So, on Friday, September 2, I went boldly back into the world of sourdough by starting on, ermmm, starter.
My first attempt, a bit over a year ago, had not ended well, and I was more than a little apprehensive about how things would work out this time – especially after the starter overflowed the bowl on the first night – but I stuck with it on general principles, and, to be honest, because I didn’t need that particular bowl for anything else for the week anyway, so why not see what happens?
Friday a week came, and I removed the folded paper towels loosely covering the bowl.
It was not pretty, and I didn’t see any of the bubbles I was told to expect; but stuff did smell kinda sourdough-y, so I gave it a stir and LO! bubbles appeared (YAY!).
OK, we can do this!
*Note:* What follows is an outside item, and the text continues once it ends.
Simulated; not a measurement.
{"formula": "RbCu2TaSe4", "space_group": "Ama2", "property": "piezoelectric response", "method": {"name": "r²SCAN+rVV10, from the Berry phases and stresses of strained cells, the Born charges and the vibrations at Γ, at 0 K, with the response to a field in r²SCAN", "program": "dft", "known_error": "In our tests of r²SCAN on three crystals like wurtzite, d₃₃ was 2 to 20% from the measured one, and a soft crystal's coefficients, or those whose electrons' and atoms' parts largely cancel, can be much further off."}, "notes": ["The coefficients are the independent ones of one domain, in Voigt's notation, with x along a and y in the plane of a and b. e is for a held strain, and d for a free crystal. Both change sign in the inverted crystal.", "The values leave out spin–orbit coupling.", "The remaining notes are on the crystal's structure and ground state.", "r²SCAN+rVV10 puts Cu's and Ag's filled d levels too high, so such a compound's gap is typically 0.6 to 1.1 eV too narrow, and can close."], "structure": {"cell": {"a": 7.672, "b": 19.143, "c": 5.663}, "sites": [["Rb", "4b", 0.25, 0.1829, 0], ["Cu", "4a", 0, 0, 0.2634], ["Cu", "4b", 0.25, 0.3944, 0.247], ["Ta", "4b", 0.25, 0.392, 0.7472], ["Se", "4b", 0.25, 0.291, 0.4957], ["Se", "4b", 0.25, 0.4971, 0.4994], ["Se", "8c", 0.0067, 0.1062, 0.4959]], "relaxed_in": "r²SCAN+rVV10", "starting_structure": "a measured one from the Crystallography Open Database"}, "values": {"largest_longitudinal_e_C_per_m2": 0.17, "largest_longitudinal_d_pC_per_N": 6.2, "largest_shear_d_pC_per_N": 14.8, "size_of_hydrostatic_d_pC_per_N": 1.0, "largest_longitudinal_g_mV_m_per_N": 82.7, "largest_thickness_coupling_k2_percent": 0.9, "largest_shear_thickness_coupling_k2_percent": 3.3, "largest_clamped_film_e31f_C_per_m2": 0.23, "largest_harvesting_figure_GPa": 0.69, "e_C_per_m2": {"e15": 0.18, "e24": 0.02, "e31": 0.04, "e32": 0.0, "e33": 0.08}, "d_pC_per_N": {"d15": 14.8, "d24": 1.3, "d31": 0.7, "d32": -0.7, "d33": 1.1}, "elastic_constants_GPa": {"C11": 47.3, "C12": 12.1, "C13": 13.1, "C22": 37.5, "C23": 17.0, "C33": 77.9, "C44": 14.7, "C55": 12.0, "C66": 4.2}}, "ground_state": {"method": "r²SCAN+rVV10", "program": "dft", "energy_above_hull_meV_per_atom": 0, "magnetic_order": "none"}, "notes_on_the_results": {"notes": ["The longitudinal e is largest in size along (x, y, z) = (0.76, 0.00, 0.65), at +0.17 C/m². Of that, −0.15 comes from the electrons with the atoms held, and +0.32 from the atoms' shifts.", "A plate's most nearly longitudinal thickness vibration has a coupling k² of up to 0.9%, with the plate's normal along (x, y, z) = (0.81, 0.00, 0.59). Along it, the static permittivity with the cell held is 8.3, and the stiffness against stretching is 46 GPa. A shear thickness vibration's k² is up to 3.3%, with the normal along a. Its motion is along (x, y, z) = (0.00, 0.00, 1.00), with an e of 0.18 C/m² in size and a stiffness at zero field of 12.0 GPa. The static permittivity along that normal is 8.6.", "In a film that its substrate holds in the plane, the transverse coefficient e₃₁,f, which is the charge on its faces for a stretch in the plane, is up to 0.23 C/m² in size, with the film's normal along (x, y, z) = (0.91, 0.00, 0.41). With that normal, e₃₁,f is −0.23 C/m² for a stretch along (x, y, z) = (−0.41, 0.00, 0.91), against −0.05 for one across that. Of the −0.23, +0.14 comes from the electrons with the atoms held, and −0.37 from the atoms' shifts, to which the vibration at 285 cm⁻¹ (60% Se and 34% Ta, by kinetic energy) gives −0.23. The harvesting figure e₃₁,f²/ε is up to 0.69 GPa, with the normal along (x, y, z) = (0.91, 0.00, 0.42), where the film's relative permittivity is 8.6.", "In size, the largest longitudinal d is 6.2 pC/N, along (x, y, z) = (0.80, 0.00, 0.60). The largest voltage coefficient g of a plate with electrodes on its faces, which is d over the free crystal's permittivity, both along its normal, is 82.7 mV m/N, along (x, y, z) = (0.79, 0.00, 0.62). The largest shear coefficient of any cut is 14.8 pC/N in size, with the field along a, and the shear in a plane that contains the field. The hydrostatic coefficient, which is the polarisation that an equal pressure on all sides gives, is 1.0 pC/N in size. For a field along the polar axis, in whichever sense gives the larger result, the least of the three principal strain coefficients is −0.7 pC/N. That is no further from zero than its error of 0.8 pC/N, so its sign isn't settled."]}, "run_times": {"this_property": ["r²SCAN+rVV10 finite-difference Γ-point phonons with their ground state (16 atoms, 48 k-points): 7.4 min on 4 vCPUs (AMD EPYC 9R45).", "r²SCAN DFPT permittivity and Born charges with their ground state (16 atoms, 48 k-points, further k-points of its own for the field's response): 2.4 min on 4 vCPUs (Intel Xeon 6975P-C).", "r²SCAN+rVV10 single point with Berry-phase polarisation (16 atoms, 180 k-points): 13 s on one H100 GPU.", "r²SCAN+rVV10 single point with Berry-phase polarisation, 6 runs (16 atoms, 180 k-points): 2.3 to 4.2 min each on 16 vCPUs (AMD EPYC), summing to 17 min.", "Together these used 5.3 vCPU-hours and 13 s of an H100."]}}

Let’s make us a loaf of sourdough bread!
This recipe is for using with a bread machine. Since it would seem that I am now going to be making sourdough at least once a week, I’ll start playing around with regular oven recipes to post – stay tuned!
Stir the cold sourdough starter, measure out one cup into a bowl, and allow to come to room temperature – the starter will expand as it warms up. DON’T FORGET to stir 3/4 cup of flour, 3/4 cup of water, and 1 tsp of sugar into what’s left of your starter and transfer it to a covered jar, cover it loosely (like, with a towel) for a day, then cover tightly and stash back in the fridge, or make another loaf of bread.
Add the starter, water, flour, sugar, salt, and yeast to the bread pan in the order called for by your machine.
Set the machine to the BASIC or WHITE cycle, set the crust to light or medium (I recommend light – this is a CRUSTY loaf), and start the machine. Do NOT use the delay option.
I made this one the first day I could use my starter, and missed the part of measuring it out cold and then letting it warm up and expand (oops!) – so my bread came out nice, but maybe not quite as nice as it should have. Still – GOOD bread, which would also make awesome French toast, or mebbe, brushed with olive oil and garlic, then lightly roasted, quite nice tossed in a salad.